ACA Compliance Reporting for 2023

ACA Compliance Reporting 2023

The fourth quarter of every year is hectic for employers and TPAs. From processing new benefits to closing out the current year, there is no shortage of work. But with regulatory changes over the last two years, it’s important to ensure you’ve maintained compliance. Now’s a good time to review Affordable Care Act (ACA) compliance reporting due in the first quarter of 2023.

ACA Compliance: What and Why?

What is ACA Compliance?

Employers who qualified as an ALE (Applicable Large Employer) during the prior year must maintain compliance under the Affordable Care Act. These employers must offer affordable benefits that meet healthcare minimums for eligible employees.

In 2010, the Obama Administration and Congress passed the ACA in an effort to change the face of American healthcare. Among other provisions, the ACA mandated that affordable health insurance be made available to more people to improve care and reduce costs. To ensure that availability continues, ACA violators face differing penalties. The type of penalty depends on coverage availability or whether it is affordable and meets a minimum value.

2023 Compliance Reporting

The Society of Human Resource Management (SHRM) has published five helpful reminders for employers on compliance reporting, which are summarized below.

Lower Affordability Threshold

For 2022, employers used 9.61% as the affordability threshold when calculating an employee’s required share of the lowest tier self-only plan premium. For 2023, that threshold drops to 9.12%. As you finalize 2023 group plans, ensure that plans meet the new requirement and communicate the change accordingly.

Affordability Safe Harbors

Do your employer groups understand the safe harbor requirements? Employers must consider each employee’s household income to determine the affordability threshold. However, since they are unable to know that figure for sure, they can use one of three Safe Harbor calculations:

  • W-2 Safe Harbor – Employers can use the employee’s reported wages from Box 1 of their IRS Form W-2.
  • Rate of Pay Safe Harbor – Employers can use an employee’s rate of income at the beginning of the coverage period and adjust for hourly employees if they work fewer hours during that same period.
  • Federal Poverty Line Safe Harbor – Employers can consider their coverage affordable if the employee’s monthly premium share is not more than 9.61% (annually adjusted percentage for 2022) of the federal poverty line for a single individual, divided by 12.
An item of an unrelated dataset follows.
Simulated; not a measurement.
{"formula": "EuAuP", "space_group": "P6_3/mmc", "property": "magnetic ground state among collinear orders", "method": {"name": "r²SCAN", "program": "dft", "known_error": "On compounds whose moments are Eu's in our tests, it told rightly whether a magnet has a net moment or is an antiferromagnet in 40 of 65, gave a net moment to 25 of the 51 antiferromagnets, and gave moments to all 6 that have no magnetic order. Its competing phases and elements may have used one too. Put on one zero, their energies agreed within 0.13 meV per atom in nine of ten, but about one magnetic run in fifty ended in another state."}, "notes": ["The moments are spins alone, and a site's is that within a sphere whose radius is about 0.4 of its atom's shortest bond.", "The values with spin–orbit coupling rest on a further run, with no atom moved and the spins started along c. All the others leave it out.", "The polarisation is averaged over about 0.1 eV.", "Eu's filled 4f levels lie too high, and can add states of one spin at the Fermi level, so the polarisation may be far too large.", "r²SCAN puts Eu's filled 4f levels too high, which narrows the gap of a compound of divalent Eu or closes it, and its volume can be 5% too small.", "r²SCAN can choose the wrong magnetic order in a metal."], "caution": "Some of these results are doubtful; see the notes after them.", "values": {"magnetic_order": "ferromagnetic", "kind_of_order_is_decided_in_this_method": true, "net_moment_μB_per_formula_unit": 7.01, "magnetisation_T": 1.24, "site_moments_μB": {"Eu": 6.84, "P": -0.05}, "spin_polarisation_at_fermi_level_percent": 88, "with_spin_orbit": {"sizes_of_spin_moments_μB": {"Eu": 6.8}, "net_spin_moment_μB_per_formula_unit": 6.99}, "without_it_on_the_same_k_points": {"sizes_of_spin_moments_μB": {"Eu": 6.84}, "net_spin_moment_μB_per_formula_unit": 7.02}, "list_of_orders": [{"order": "parallel spins", "energy_meV_per_magnetic_atom": 0}, {"order": "spins opposed in half of the Eu–Eu pairs at 4.14 Å, none at 4.29 Å and none at 7.43 Å", "energy_meV_per_magnetic_atom": 13.3}, {"order": "spins opposed in none of the Eu–Eu pairs at 4.14 Å, 1/3 at 4.29 Å and 2/3 at 7.43 Å", "energy_meV_per_magnetic_atom": 15.3}, {"order": "spins opposed in none of the Eu–Eu pairs at 4.14 Å, 2/3 at 4.29 Å and 2/3 at 7.43 Å", "energy_meV_per_magnetic_atom": 23}, {"order": "spins opposed in all of the Eu–Eu pairs at 4.14 Å, 2/3 at 4.29 Å and 2/3 at 7.43 Å", "energy_meV_per_magnetic_atom": 24}]}, "structure": {"cell": {"a": 4.292, "c": 8.288}, "sites": [["Eu", "2a", 0, 0, 0], ["Au", "2c", "1/3", "2/3", 0.25], ["P", "2d", "1/3", "2/3", 0.75]], "relaxed_in": "r²SCAN", "starting_structure": "a measured one from the Crystallography Open Database"}, "ground_state": {"method": "r²SCAN", "program": "dft", "energy_above_hull_meV_per_atom": 0}, "notes_on_the_results": {"notes": ["By their coarse meshes of k-points, the list's energies can be several meV off.", "This is the lowest state found from eight collinear starts. The list's distances and energies, per Eu, are from rougher runs with fewer k-points, on the structure relaxed from parallel spins. With the two compared states relaxed and with the full k-points, the best other state of short period lies 22 meV per Eu higher. An order that turns over less often, as with two layers up and two down, lies closer to parallel spins, at +11.9 meV per Eu with the full k-points, but isn't counted as the best other state. The list leaves out further states, from +23 up.", "Spin–orbit coupling takes the ground state's density of states at the Fermi level from 0.23 to 0.55 per eV per atom. So large a change may come from a sharp peak, and is then unreliable."]}}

Employer Shared Responsibility Penalty (ESRP) Amounts Rising

Penalties for failing to provide required coverage, or providing coverage that does not meet affordability/minimum value as required, are adjusted annually for inflation. For 2023 reporting, those penalties are increasing as follows:

  • ALE employers who fail to provide health insurance coverage to at least 95 percent of full-time employees and their dependents face a penalty of $2,880 ($240/month) per employee
  • ALE employers who fail to provide coverage that meets affordability and minimum essential coverage (MEC) requirements face a penalty of $4,320 ($360/month) per employee

Form 1094-C/1095-C Deadlines

ALE employers must report certain group plan information annually so the IRS can determine if they are meeting the mandates. ALE employers must provide statements to employees no later than March 2, 2023. The employers must also file applicable reports for their situation no later than February 28, 2023 for paper filing or March 31, 2023 for electronic filing.

Current Draft ACA Reporting Forms

Self-funded plan sponsors who do not have more than 50 full or full-time equivalent employees will use Forms 1094-B and 1095-B. Those with more than 50 will use Forms 1094-C and 1095-C. Neither form contains material additions from the prior year, but they no longer reference the canceled individual mandate penalties.

New ALEs

Companies who qualify as ALEs for the first time may not fully grasp the difficulties they face if not compliant with requirements. In addition to their TPAs and brokers, new ALEs may want to consult with qualified benefits counsel.

A Note about ICHRAs and QSEHRAs

Employers struggling to afford group health coverage that meets affordability and MEC requirements should take another look at their ICHRA and QSEHRA options.

  • Qualified Small Employer Health Reimbursement Arrangements (QSEHRA) – QSEHRAs are an excellent option for employers with 50 or fewer full- or full-time equivalent employees. Each employer sets the amount it will reimburse employees for individual health coverage premiums, and the funds are not taxable to the employee. Additional information is available here.
  • Individual Coverage Health Reimbursement Arrangement (ICHRA) – After passage of the ACA, HRAs could no longer cover premium payments to employees for individual healthcare coverage. First came QSEHRAs, but they were limited to smaller employers. In 2019, employers gained the option of offering ICHRAs. This account type is an option for employers of any size, provided the employer does not give employees a choice between a group plan and individual coverage. Employers can use ICHRAs to satisfy ACA requirements as long as the individual coverage purchased by employees meet the minimum requirements.